» **Task details**: If a line below includes the string "Pnma", copy it.

Dataset entries:

○ ○ ○ ○ ○ ○ ○

DFT results

Sn₂Au₃Ni₃ (#6), (001) in-plane biaxial strain of +0.5% by PBEsol → length of lattice vector a 5.521 Å, cell parameter along the b axis 4.250 Å, cell parameter along the c axis 5.504 Å, theoretical density 13.51 g/cm3, mean nearest-neighbour (NN) spacing 2.612 Å, shortest center-to-vertex distance in the Sn coordination polyhedron 2.547 Å
sodium bismuth disulfide (#123) by PBE → length of lattice vector a 4.096 Å, cell parameter along the c axis 5.562 Å, theoretical density 5.269 g/cm3, mean nearest-neighbour (NN) spacing 2.781 Å
Mo₃WTe₈ (#44) by rev-vdW-DF2 → length of lattice vector a 3.535 Å, cell parameter along the b axis 28.14 Å, cell parameter along the c axis 6.123 Å, theoretical density 8.139 g/cm3, mean nearest-neighbour (NN) spacing 2.732 Å, shortest center-to-vertex distance in the Mo coordination polyhedron 2.731 Å
MoTaC₂ (#166), pressure: 9 GPa by PBE → length of lattice vector a 3.108 Å, cell parameter along the c axis 15.10 Å, theoretical density 11.87 g/cm3, mean nearest-neighbour (NN) spacing 2.190 Å, shortest center-to-vertex distance in the C coordination polyhedron 2.189 Å, maximum first-shell bond length around carbon 2.194 Å
FeMnSSe, two-dimensional (2D) nanosheet, uniaxial strain of -1.2% in the sheet plane, transverse to the shortest primitive vector by PBEsol (remark: doubtful) → length of lattice vector a 3.498 Å, cell parameter along the b axis 3.761 Å, mean nearest-neighbour (NN) spacing 2.221 Å, thickness d from the bottommost to the topmost atom 2.699 Å, shortest center-to-vertex distance in the S coordination polyhedron 2.172 Å, maximum first-shell bond length around sulfur 2.200 Å
SnSi₂Ge₃ (#44), -1% uniaxial strain parallel to [001] by r²SCAN → length of lattice vector a 4.057 Å, cell parameter along the b axis 12.17 Å, cell parameter along the c axis 5.679 Å, theoretical density 4.652 g/cm3, mean nearest-neighbour (NN) spacing 2.428 Å, shortest center-to-vertex distance in the Sn coordination polyhedron 2.592 Å
BaCuF4 (Cmc21), -1% uniaxial strain along [100] by PBEsol → length of lattice vector a 4.303 Å, cell parameter along the b axis 13.99 Å, cell parameter along the c axis 5.604 Å, theoretical density 5.450 g/cm3, mean nearest-neighbour (NN) spacing 2.086 Å, shortest center-to-vertex distance in the Cu coordination polyhedron 1.927 Å [experiment: BaCuF4 (Cmc21): a = 4.476, b = 13.972, c = 5.551 Å (diffraction, on the paper's own axes)]
Ga2SiO5 (Pnnm), +1% biaxial strain in the (010) plane by PBE → length of lattice vector a 8.185 Å, cell parameter along the b axis 8.170 Å, cell parameter along the c axis 5.880 Å, theoretical density 4.181 g/cm3, mean nearest-neighbour (NN) spacing 1.749 Å, shortest center-to-vertex distance in the O coordination polyhedron 1.649 Å
MoSiC₂ (#156) by PBEsol → length of lattice vector a 3.100 Å, cell parameter along the c axis 16.47 Å, theoretical density 5.384 g/cm3, mean nearest-neighbour (NN) spacing 1.917 Å
MoFe₆Ca₄O₁₆ (#42) by PBE+U → length of lattice vector a 13.87 Å, cell parameter along the b axis 13.88 Å, cell parameter along the c axis 9.835 Å
rock salt zirconium(III) nitride (#225) by PBEsol → length of lattice vector a 4.554 Å, theoretical density 7.400 g/cm3, mean nearest-neighbour (NN) spacing 2.277 Å [experiment: a = 4.575 Å, density 7.09 g/cm³ (fcc)]
FeMnPdNi (Pmmm), +1% uniaxial strain along [010] by PBE → length of lattice vector a 3.632 Å, cell parameter along the b axis 3.825 Å, cell parameter along the c axis 3.793 Å, theoretical density 8.693 g/cm3, mean nearest-neighbour (NN) spacing 2.626 Å, shortest center-to-vertex distance in the Mn coordination polyhedron 2.626 Å
V2Se8I (I422), +0.75% uniaxial strain along [110] by PBE → length of lattice vector a 9.785 Å, cell parameter along the c axis 12.54 Å, theoretical density 4.761 g/cm3, mean nearest-neighbour (NN) spacing 2.483 Å, shortest center-to-vertex distance in the Se coordination polyhedron 2.360 Å, maximum first-shell bond length around selenium 2.640 Å
Li₂GeTeO₆ (#146) by PBE → length of lattice vector a 5.061 Å, cell parameter along the c axis 13.24 Å, theoretical density 5.259 g/cm3, mean nearest-neighbour (NN) spacing 1.928 Å, shortest center-to-vertex distance in the Li coordination polyhedron 1.974 Å, maximum first-shell bond length around lithium 2.206 Å [experiment: a = 4.996, c = 14.335 Å (single crystal, 273 K, single-crystal X-ray diffraction)]
α-NaVO3 (C2/c) by PBE → length of lattice vector a 10.83 Å, cell parameter along the b axis 9.789 Å, cell parameter along the c axis 5.972 Å, theoretical density 2.727 g/cm3, mean nearest-neighbour (NN) spacing 1.832 Å, ∠(a, c) of the conventional cell 110.2 deg [experiment: a = 10.543, b = 9.458, c = 5.876 Å (powder XRD, on the paper's own axes), density 2.91 g/cm³ (α, monoclinic, single crystal, directly measured)]
molybdenum mononitride (#194), (0001) in-plane biaxial strain of -1.6% by r²SCAN → length of lattice vector a 2.800 Å, cell parameter along the c axis 11.49 Å, theoretical density 9.356 g/cm3, mean nearest-neighbour (NN) spacing 2.144 Å, shortest center-to-vertex distance in the Mo coordination polyhedron 2.124 Å, maximum first-shell bond length around molybdenum 2.203 Å [experiment: unstrained MoN (hexagonal): density 9.18 g/cm³ (theoretical density)]
FeMnTe₂ (#164), +1% uniaxial strain parallel to [0001] by PBE → length of lattice vector a 4.131 Å, cell parameter along the c axis 5.379 Å, theoretical density 7.644 g/cm3, mean nearest-neighbour (NN) spacing 2.674 Å, shortest center-to-vertex distance in the Te coordination polyhedron 2.669 Å, maximum first-shell bond length around tellurium 2.813 Å
GaCuCoCr (#99), pressure: 12 GPa by PBE → length of lattice vector a 2.847 Å, cell parameter along the c axis 5.817 Å, theoretical density 8.600 g/cm3, mean nearest-neighbour (NN) spacing 2.436 Å, Co-site bond length averaged over the 10 nearest neighbours 2.507 Å
Fe₃SrSi₂ (#74) by PBE → length of lattice vector a 6.942 Å, cell parameter along the b axis 9.479 Å, cell parameter along the c axis 5.493 Å
MoAs2 (C2/m), started as C2/m by PBEsol → length of lattice vector a 9.046 Å, cell parameter along the b axis 3.280 Å, cell parameter along the c axis 7.681 Å, theoretical density 8.202 g/cm3, mean nearest-neighbour (NN) spacing 2.535 Å, ∠(a, c) of the conventional cell 119.1 deg [experiment: a = 9.064, c = 7.718 Å (monoclinic, single crystal, X-ray diffraction, on the paper's own axes)]
Ti₂CO (#166), (112̄0) in-plane biaxial strain of +1% by PBEsol → length of lattice vector a 3.024 Å, cell parameter along the c axis 15.17 Å, theoretical density 5.176 g/cm3, mean nearest-neighbour (NN) spacing 2.115 Å, shortest center-to-vertex distance in the C coordination polyhedron 2.083 Å, maximum first-shell bond length around carbon 2.093 Å
Mo₂SSe₃, two-dimensional (2D) nanosheet, uniaxial strain of +2% in the sheet plane, transverse to the shortest primitive vector by PBEsol → length of lattice vector a 3.221 Å, cell parameter along the b axis 5.710 Å, mean nearest-neighbour (NN) spacing 2.456 Å, thickness d from the bottommost to the topmost atom 3.360 Å, shortest center-to-vertex distance in the Se coordination polyhedron 2.510 Å, maximum first-shell bond length around selenium 2.538 Å
Nb₄Li₂O₁₁ (#12) by PBEsol → length of lattice vector a 15.88 Å, cell parameter along the b axis 3.740 Å, cell parameter along the c axis 9.799 Å, theoretical density 4.009 g/cm3, mean nearest-neighbour (NN) spacing 1.840 Å, ∠(a, c) of the conventional cell 127.0 deg
Ti₂TaC₂Si (#156) by PBEsol → length of lattice vector a 3.075 Å, cell parameter along the c axis 17.66 Å, theoretical density 7.548 g/cm3, mean nearest-neighbour (NN) spacing 2.213 Å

DFT results

Within PBE, AgCs in P42/nnm, tetragonal is found to have a calculated bandgap of 0.00 eV.
Cl6K2Ni in P-3m1, trigonal was studied in r2SCAN+rVV10, where its volumetric mass density equals 2.67 g/cm3 and its E_coh equals 3.05 eV per atom.
Within HSE06, BaN2Se2Ti2 in Immm, orthorhombic is found to have a magnetization M of 0.00 μB per atom.
As5Br21Pd3 in P-1, triclinic was studied in HSE06, where its calculated smallest direct gap equals 2.41 eV.
Within r2SCAN, Ga3Pt5 in Cmmm, orthorhombic is found to have a volumetric mass density of 16.53 g/cm3, an energy above the convex hull of competing phases of 23 meV per atom, an E_coh of 5.20 eV per atom and a density of states at the Fermi energy of 0.32 per eV per atom.
CFe2SiU in Cmcm, orthorhombic was studied in PBE, where its volumetric mass density equals 10.00 g/cm3, its energy above the convex hull of competing phases equals -39 meV per atom, its E_coh equals 6.09 eV per atom and its density of states at the Fermi energy equals 1.25 per eV per atom.
Within r2SCAN+rVV10, ILa2Ru2 in P63/mmc, hexagonal is found to have a volumetric mass density of 7.02 g/cm3, an energy above the convex hull of competing phases of 8 meV per atom, an E_coh of 5.32 eV per atom and a density of states at the Fermi energy of 0.49 per eV per atom.
Rb2CrO4 in P-3m1 was studied in r2SCAN, where its volumetric mass density equals 3.50 g/cm3 and its E_coh equals 4.45 eV per atom. In the lab, Rb2CrO4 (Pnma) shows a density of 3.518 g/cm³ (298 K).
Within r2SCAN+rVV10, AsCrMg in P4/nmm, tetragonal is found to have a mean atomic volume of 17.4 Å3/atom.
Br2P4S6 in P1, triclinic was studied in r2SCAN+rVV10, where its enthalpy of formation equals -0.16 eV per atom.
La2MoO6 in I-42m, tetragonal was studied in PBE, where its mean atomic volume equals 16.8 Å3/atom. Experiment gives it a volume of 14.85 Å³/atom (diffraction).
Within r2SCAN, B2Fe in Pnma, orthorhombic is found to have a calculated smallest direct gap of 0.78 eV.
Within r2SCAN, CaNaO4Sb in P2/c, monoclinic is found to have a volumetric mass density of 3.74 g/cm3 and an E_coh of 4.57 eV per atom.
BHgMn3 in Pm-3m, cubic was studied in r2SCAN, where its magnetization M equals 2.00 μB per atom.
Within PBE, CrCsF6Mn in F-43m, cubic is found to have a mean atomic volume of 15.9 Å3/atom.
Bi2CoFeO6 in I4mm, tetragonal was studied in HSE06, where its HSE06 band gap equals 2.76 eV.
ZrI2 in R-3 was studied in r2SCAN+rVV10, where its maximum local magnetic moment equals 0.28 μ_B, its volume magnetization μ0M equals 0.04 T and its magnetic energy difference ΔE = E_other − EFM (lowest-energy other order) equals 23 meV per magnetic atom.
Within PBE, B2CTb in Pbam, orthorhombic is found to have a volumetric mass density of 7.34 g/cm3, an energy above the convex hull of competing phases of -13 meV per atom and a density of states at the Fermi energy of 0.21 per eV per atom.
LaRhTe in P63mc, hexagonal was studied in r2SCAN, where its enthalpy of formation equals -1.28 eV per atom.
Within PBE, soluble anhydrite (CaO4S) in P6222, hexagonal is found to have a calculated smallest direct gap of 5.67 eV.
Ba2CoO6W in Fm-3m, cubic was studied in PBEsol+U+V, where its average U value from linear response theory equals 7.91 eV and its average intersite interaction V with the ligands from linear-response theory equals 1.03 eV.
Within a test of r2SCAN+U's magnetic order (no splitting calculated), InMnO5Sr2 in Ima2, orthorhombic is found to have a HSE06-calculated average altermagnetic (AM) splitting of opposite-spin bands of 0.000 eV.
Within r2SCAN, Al8Fe4Ti in I4/mmm, tetragonal is found to have an enthalpy of formation of -0.32 eV per atom.
CoHMn2O6 in Pmn21, orthorhombic was studied in r2SCAN+U, where its maximum local magnetic moment equals 2.52 μ_B, its volume magnetization μ0M equals 0.00 T and its magnetic energy difference ΔE = E_other − EFM (lowest-energy other order) equals -2 meV per magnetic atom.
Within PBE, AsBiTe in P21/m, monoclinic is found to have a volumetric mass density of 7.20 g/cm3, an energy above the convex hull of competing phases of 117 meV per atom, an E_coh of 2.66 eV per atom and a density of states at the Fermi energy of 0.14 per eV per atom.
Within r2SCAN, Fe3OsN4 in I-42m is found to have a maximum local magnetic moment of 3.23 μ_B, a volume magnetization μ0M of 1.27 T, a Fermi-level spin polarization magnitude of 99 % and a magnetic energy difference ΔE = E_other − EFM (lowest-energy other order) of 33.5 meV per magnetic atom.
Within r2SCAN, chalcopyrite BCuS2 is found to have a volumetric mass density of 4.09 g/cm3, an energy above the convex hull of competing phases of -16 meV per atom and an E_coh of 4.44 eV per atom.
BaTiN2 in Cmce was studied in r2SCAN, where its magnetization M equals 0.00 μB per atom.
Within r2SCAN+rVV10, Cl3NbS in C2/c, monoclinic is found to have a volumetric mass density of 3.14 g/cm3, an energy above the convex hull of competing phases of 21 meV per atom and an E_coh of 4.19 eV per atom.
Within r2SCANh, α-GaGeTe is found to have a magnetization M of 0.00 μB per atom.
Within PBEsol, F3TlZn in Pm-3m, cubic is found to have a calculated bandgap of 3.82 eV.
tetragonal Na3SbS4 in P-421c (ion: Na, by: vacancy, directions: 1) was studied in a learned potential (on structures that it relaxed and DFT didn't), where its vacancy-mediated Na migration barrier (MLIP) equals 0.06 eV.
| compound | space group | system | method | remark | result | lab value |
|---|---|---|---|---|---|---|
| tetragonal MgNiAu<sub>6</sub> | #123 | neutral Au-on-Ni antisite defect (AuNi), 32-atom supercell | r²SCAN | - | near-Fermi-level density of states (DOS, window half-width ≈ 0.4 eV) 0.394 states/eV per atom | - |
| orthorhombic SrTe<sub>2</sub> | #62 | neutral Te vacancy (VTe) (8-fold site), in the strontium-rich limit, using a cell of 24 atoms | SevenNet-l3i5 (machine-learned potential) | - | ΔE<sub>f</sub> -1.34 eV | - |
| monoclinic Mg<sub>2</sub>ZrO<sub>4</sub> | #12 | (010)-oriented surface, 5.0 Å slab | rigid-ion Morse (force field) | - | surface energy 1.90 J/m^2 | - |
| orthorhombic Mg<sub>4</sub>Ag<sub>2</sub>InGaS<sub>8</sub> | #38 | - | GGA-PBEsol | - | ν (Hill average) 0.367; polycrystalline longitudinal elastic wave velocity v<sub>l</sub> 4.956 km s⁻¹; S-wave velocity of the polycrystalline material 2.273 km s⁻¹; Θ<sub>D</sub> (elastic) 270.5 K | - |
| Sc<sub>6</sub>Ag<sub>5</sub>Sn | - | (001) slab, ~7 Å slab cut parallel to {110} of the cubic parent structure, with Cu occupying the outermost Ag sites | HSEsol | doubtful | near-Fermi-level density of states (DOS, window half-width ≈ 0.2 eV) 0.788 states/eV per atom | - |
| trigonal TaSi<sub>3</sub>C<sub>4</sub> | #156 | B-for-C substitution (BC) (site 3 of 4), 1/16 substitution | GGA-PBEsol | doubtful: the average over energy may be far from the value at the Fermi level itself, and can even change the other way | near-Fermi-level density of states (DOS, window half-width ≈ 0.4 eV) 0.225 states/eV per atom | - |
| AgAlS2 | P3m1 | Sb substituting for Al, 1 in 9 | RS-DDH | - | calculated widest DOS gap near the Fermi level E<sub>F</sub> 1.881 eV; calculated ε(lowest unoccupied) − ε(highest occupied) 1.881 eV | undoped AgAlS2 (chalcopyrite, I-42d): band gap 3.13 eV |
| rhombohedral Nb<sub>3</sub>V<sub>3</sub>Pt<sub>2</sub> | #155 | (10-10)-oriented surface, 10.1 Å slab | N12 | doubtful: it includes the strain energy of another functional's geometry | surface energy 2.77 J/m^2 | - |
| A15 V<sub>3</sub>Ge | #223 | Mo-for-vanadium substitution (Mo<sub>V</sub>), 8.33% Mo-doped | r²SCAN | - | a 4.753 angstrom; average nearest-neighbor distance at the 14-coordinate dopant site 2.772 angstrom; relative variation of the volume per atom 1.083 % | - |
| Sc6Sb3AsSe2 | C2/m | neutral Se-on-Sc antisite (site 1 of 2), 36-atom cell | GGA-PBEsol | - | near-Fermi-level density of states (DOS, window half-width ≈ 0.4 eV) 0.417 states/eV per atom | - |
| cubic KNa<sub>2</sub>Sb | #225 | (110)-oriented surface, 8.2 Å slab | LDA (VWN) | doubtful: it includes the strain energy of another functional's geometry | surface energy 0.46 J/m^2 | - |
| hexagonal ZrPdAg | #194 | (10-10)-oriented surface, 12.3 Å slab | rev-vdW-DF2 | doubtful: it includes the strain energy of another functional's geometry | surface energy 2.02 J/m^2 | - |
| Na2TiTeO6 | R-3 | (11-20) surface, 5.4 Å film | r2SCAN+D3(BJ)-ATM | - | calculated E<sub>g</sub> (direct) 2.962 eV | - |
| orthorhombic K<sub>2</sub>AuSb | #63 | neutral K interstitial (K<sub>i</sub>), 32-atom cell, chemical potentials of the pure elements | GGA-PBEsol | doubtful | ΔE<sub>f</sub> 1.23 eV | - |
| ZrTi4Mn | C2/m | - | SevenNet-l3i5 (machine-learned potential) | doubtful: it relaxed to a cell whose proportions differ from the given one's by over 8% | K<sub>0</sub> 119 GPa | - |
| Ag4Zn | C2/m | Cd substituting for Ag, 1 in 24 | r²SCAN | - | a 9.121 angstrom; lattice constant b 4.065 angstrom; cell parameter along the c axis 6.447 angstrom; average nearest-neighbor distance at the 12-coordinate dopant site 2.898 angstrom; relative variation of the volume per atom 0.618 % | - |
| triclinic Al<sub>3</sub>PAsSb | #1 | - | HSE06+SOC | - | calculated widest DOS gap near the Fermi level E<sub>F</sub> 1.185 eV; calculated ε(lowest unoccupied) − ε(highest occupied) 1.185 eV | - |
| IrCo2Ni2Al5 | P4mm | neutral Co-on-Ir antisite, 40-atom cell | r²SCAN | - | near-Fermi-level density of states (DOS, window half-width ≈ 0.4 eV) 0.342 states/eV per atom; spin polarization near the Fermi level 20.12 %; cell spin magnetic moment 6.123 μB; max. atomic spin moment m<sub>s</sub> 0.825 μB | - |
| rhombohedral Be<sub>3</sub>ZnTe<sub>3</sub>S | #160 | - | HSE | - | ΔH<sub>f</sub> -0.58 eV atom⁻¹ | - |
| rhombohedral InGa<sub>4</sub>N<sub>2</sub>As<sub>3</sub> | #160 | - | GGA-PBEsol | without LO-TO splitting | highest-frequency Γ mode without LO–TO splitting 604 cm⁻¹ | - |
| triclinic Hf<sub>3</sub>Ta<sub>2</sub>NbC<sub>6</sub> | #2 | neutral Hf vacancy (VHf) (site 1 of 2), 24-atom supercell | r²SCAN | - | near-Fermi-level density of states (DOS, window half-width ≈ 0.4 eV) 0.199 states/eV per atom | - |
| monoclinic TaW<sub>3</sub>S<sub>5</sub>Se<sub>3</sub> | #8 | neutral S vacancy (VS) (site 5 of 5), 24-atom cell, chemical potentials of the pure elements | MS-PBEl | doubtful: it includes the strain energy of another functional's geometry | ΔE<sub>f</sub> 3.10 eV | - |
| cubic uranium antimonide | #221 | (110)-oriented surface, 15.6 Å slab | LDA | - | near-Fermi-level density of states (DOS, window half-width ≈ 0.2 eV) 3.329 states/eV per atom; spin polarization near the Fermi level 79.73 %; max. atomic spin moment m<sub>s</sub> 2.398 μB | - |
| tetragonal TiMo<sub>7</sub> | #123 | - | SG4 | - | near-Fermi-level density of states (DOS, window half-width ≈ 0.4 eV) 0.551 states/eV per atom | - |
| La3Rh2C2N3 | I4/mmm | - | r2SCAN+D3(BJ) | - | near-Fermi-level density of states (DOS, window half-width ≈ 0.4 eV) 0.263 states/eV per atom | - |
| cubic calcium fluoride | #225 | Cr-for-Ca substitution (CrCa), 1/8 substitution | GGA-PBEsol | - | substitution energy E<sub>sub</sub> 6.23 eV | - |
| CuAu-ordered copper indium sulfide | #115 | Na-for-In substitution (NaIn), 1/8 substitution | HSE | doubtful: it includes the strain energy of another functional's geometry | substitution energy E<sub>sub</sub> 1.77 eV | - |
| Ba2TiNbO6 | Fm-3m | Pt substituting for Ti, 1 in 4 | PBEsol+DMFT | - | largest persistent d-electron local moment in the paramagnet 0.149 μB; maximum instantaneous local moment of a d shell 1.414 μB | - |
| tetragonal VRuCoGa | #99 | (110)-oriented surface, 6.3 Å slab | rev-vdW-DF2 | - | net magnetic moment μ 0.00 Bohr magnetons per atom | - |
| monoclinic BaSeS | #9 | - | GGA-PBEsol | - | ΔH<sub>f</sub> -1.43 eV atom⁻¹ | - |
| trigonal Mg<sub>4</sub>Zn<sub>3</sub>NiO<sub>8</sub> | #156 | - | rigid-ion Morse (force field) | - | elastic stiffness constant C<sub>44</sub> 40.82 GPa; largest normal-mode wavenumber at the simulation cell's Brillouin-zone center 639.7 cm⁻¹; ν (Hill average) 0.384; polycrystalline longitudinal elastic wave velocity v<sub>l</sub> 6.494 km s⁻¹; S-wave velocity of the polycrystalline material 2.815 km s⁻¹; Θ<sub>D</sub> (elastic) 415.0 K | - |
| trigonal Cd<sub>2</sub>Zn<sub>4</sub>S<sub>3</sub>Te<sub>3</sub> | #156 | neutral Te vacancy (VTe) (site 3 of 3), 48-atom cell, chemical potentials of the pure elements | vdW-DF3-opt2 | doubtful: it includes the strain energy of another functional's geometry | ΔE<sub>f</sub> 2.94 eV | - |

Calculated properties

When the reaction AlH2(iPr-amd)* → AlH(iPr-amd)* + H* on Al/Co-terminated CoAl(110) (iPr-amd: N,N'-diisopropylacetamidinate) is calculated with RPBE//rev-vdW-DF2, the barrier height from the adsorbed reactant to the transition state is 0.04 eV and the transition-state energy referenced to the vapour-phase reactant is -2.49 eV.

We ran r2SCAN+rVV10 on the etch step HCl(g) → Cl (on 1 Ga) + H (on 1 As) (HCl splitting its H-Cl bond, starting over Ga and As) on uncovered In0.5Ga0.5As (110) crystal face (1.46 nm² cell) (remark: not checked against measurements; no saddle was found; the alloy is an ordered stand-in; the barrier from the intact adsorbed state is unknown) and found that its activation energy barrier with the start of the path taken as zero is 0.00 eV.

When C-site B at the C-core 30° partial (Shockley type, basal plane) in hexagonal carborundum (space group P63mc) (4H polytype, Burgers vector 1/3⟨1-100⟩, line along ⟨11-20⟩, glide plane (0001), core structure: glide set, with its core atoms paired along the line, one defect per 12.3 Å of line) is calculated with r²SCAN (remark: not checked against measurements), the charge transition level ε(0/-1) at the dislocation core, relative to the bulk VBM is 0.92 eV and the (0/-1) transition level above the bulk valence band maximum for the defect in bulk material is 0.35 eV.

We ran r2SCAN+rVV10//rev-vdW-DF2 on cleavage of a bond to H in SiHN(C(CH3)(NCH3))(CH3)* forming SiN(C(CH3)(NCH3))(CH3)* and H* on ruthenium (10-15) (remark: the same calculation in rev-vdW-DF2 missed its lab check) and found that its barrier height from the adsorbed reactant to the transition state is 0.04 eV.

When the reaction O-SiHCl2* + H → O-SiCl2* + H2 (hydrogen abstraction by a radical; following O-H* + SiHCl3 → O-SiHCl2* + HCl; the grafted Si is bonded to one O of the surface) on hydroxylated α-cristobalite SiO2(101) (single silanols, 4.9 OH/nm²) (1.63 nm² cell) is calculated with rev-vdW-DF2//r2SCAN+rVV10 (remark: not checked against measurements), the ΔE‡ relative to the adsorbed reactants is -0.01 eV, the E(TS) − E(separated reactants) is -0.03 eV, the reverse energy barrier from the product state before desorption is 0.79 eV and the overall kinetic barrier (largest E_later − E_earlier over all pairs of states, counting desorption) is 0.08 eV.

When the reaction Ru(acac)2(CO)2 → Ru(acac)(CO)2* + acac* (Ru(acac)2(CO)2 = bis(acetylacetonato)dicarbonylruthenium) on OH-terminated a-WO3 (4.1 OH/nm²) as a model for tungsten native oxide (1.46 nm² cell) is calculated with optB88-vdW//r2SCAN+rVV10 (remark: r2SCAN+rVV10 missed its lab check on barriers; one patch of a glass that a learned potential made), the energy barrier with respect to the adsorbed state is 2.29 eV and the transition-state energy referenced to the reactants at infinite separation is 0.80 eV.

We ran BEEF-vdW on rescaled rev-vdW-DF2 geometries on outward diffusion of O at the Al(111) surface (2.0 O atoms/nm², from its most stable site up to 2.15 Å deep to that on the surface) and found that its overall ΔE‡ (no ZPE correction) is 1.06 eV.

We ran optB88-vdW//rev-vdW-DF2 on the reaction Co(CH2CHCH2)* → Co* + CH2CHCH2* on Co/Si-terminated CoSi(100) precovered with 15.4 Si per nm² (1.17 nm² cell) (remark: the same calculation in rev-vdW-DF2 missed its lab check on clean surfaces' barriers; the surface itself rearranges; the layer rearranges into a higher form than its reference, and a lower one may exist) and found that its barrier height from the adsorbed reactant to the transition state is 0.95 eV, its reverse barrier referenced to the products adsorbed separately is 2.20 eV and its change in transition-state energy from the clean surface, with both energies relative to the gas is -1.04 eV.

We ran rev-vdW-DF2 on CHNH2 adsorbed on Cu(111) and found that its total net Bader charge summed over the adsorbate atoms is -0.04 e, its Δφ on adsorption at 0.9 nm² per adsorbate is -1.15 eV and its highest adsorbate normal-mode frequency (harmonic approximation) is 3482 1/cm.

When the aqueous cleavage of the Si-As bond of Si(OH)3-AsH2 (a cluster model of arsenic-doped silicon) by water (3 further explicit waters, in pure water, associative path) is calculated with ωB97M-V/SMD//B3LYP-D4 (remark: this method missed its lab check), the gas-phase electronic contribution to ΔG‡ at 25 °C is 71.3 kJ mol⁻¹, the continuum solvation component of the Gibbs free energy barrier at 25 °C is -33.6 kJ mol⁻¹, the zero-point correction to the Gibbs free energy barrier at 25 °C is -2.1 kJ mol⁻¹, the thermal enthalpy contribution to ΔG‡ at 25 °C is 2.9 kJ mol⁻¹ and the entropy term (-TΔS) of the free energy barrier at 25 °C is 34.4 kJ mol⁻¹.

When wurtzite AlN doped with 33.3% Er on the cation sites (stress-free, one quasi-random Al32Er16N48 cell) is calculated with r2SCAN+rVV10, the ε11^S (static, ⊥ c) is 9.80 and the static dielectric constant parallel to c at constant strain, ε∥^S is 12.82.

We ran transition-state theory on r2SCAN+rVV10 on the reaction O-H* + BCl3 → O-BCl2* + HCl on amorphous Si2N2O with 1.7 NH2, 3.4 OH and 3.4 NH per nm² (1.18 nm² cell, gas at 10 Pa) (remark: this method missed its lab check on sticking probabilities; a lower path may exist; a proton moves first, over the path's highest saddle; includes a surface proton's move; its edge-sharing tetrahedra may be unusually reactive; one patch of a glass that a learned potential made; the slab has a lower form) and found that its Arrhenius activation energy at 250 °C, relative to the adsorbed state is 0.23 eV, its log10 A (s⁻¹), reaction from the adsorbed state, 250 °C is 13.3 and its log10[k(250 °C)/s⁻¹] for the adsorbed precursor state reacting is 11.0.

○ ○ ○ ○ ○ ○ ○

» **Answer space**:
Rb2CrO4 in P-3m1 was studied in r2SCAN, where its volumetric mass density equals 3.50 g/cm3 and its E_coh equals 4.45 eV per atom. In the lab, Rb2CrO4 (Pnma) shows a density of 3.518 g/cm³ (298 K).
Within r2SCAN, B2Fe in Pnma, orthorhombic is found to have a calculated smallest direct gap of 0.78 eV.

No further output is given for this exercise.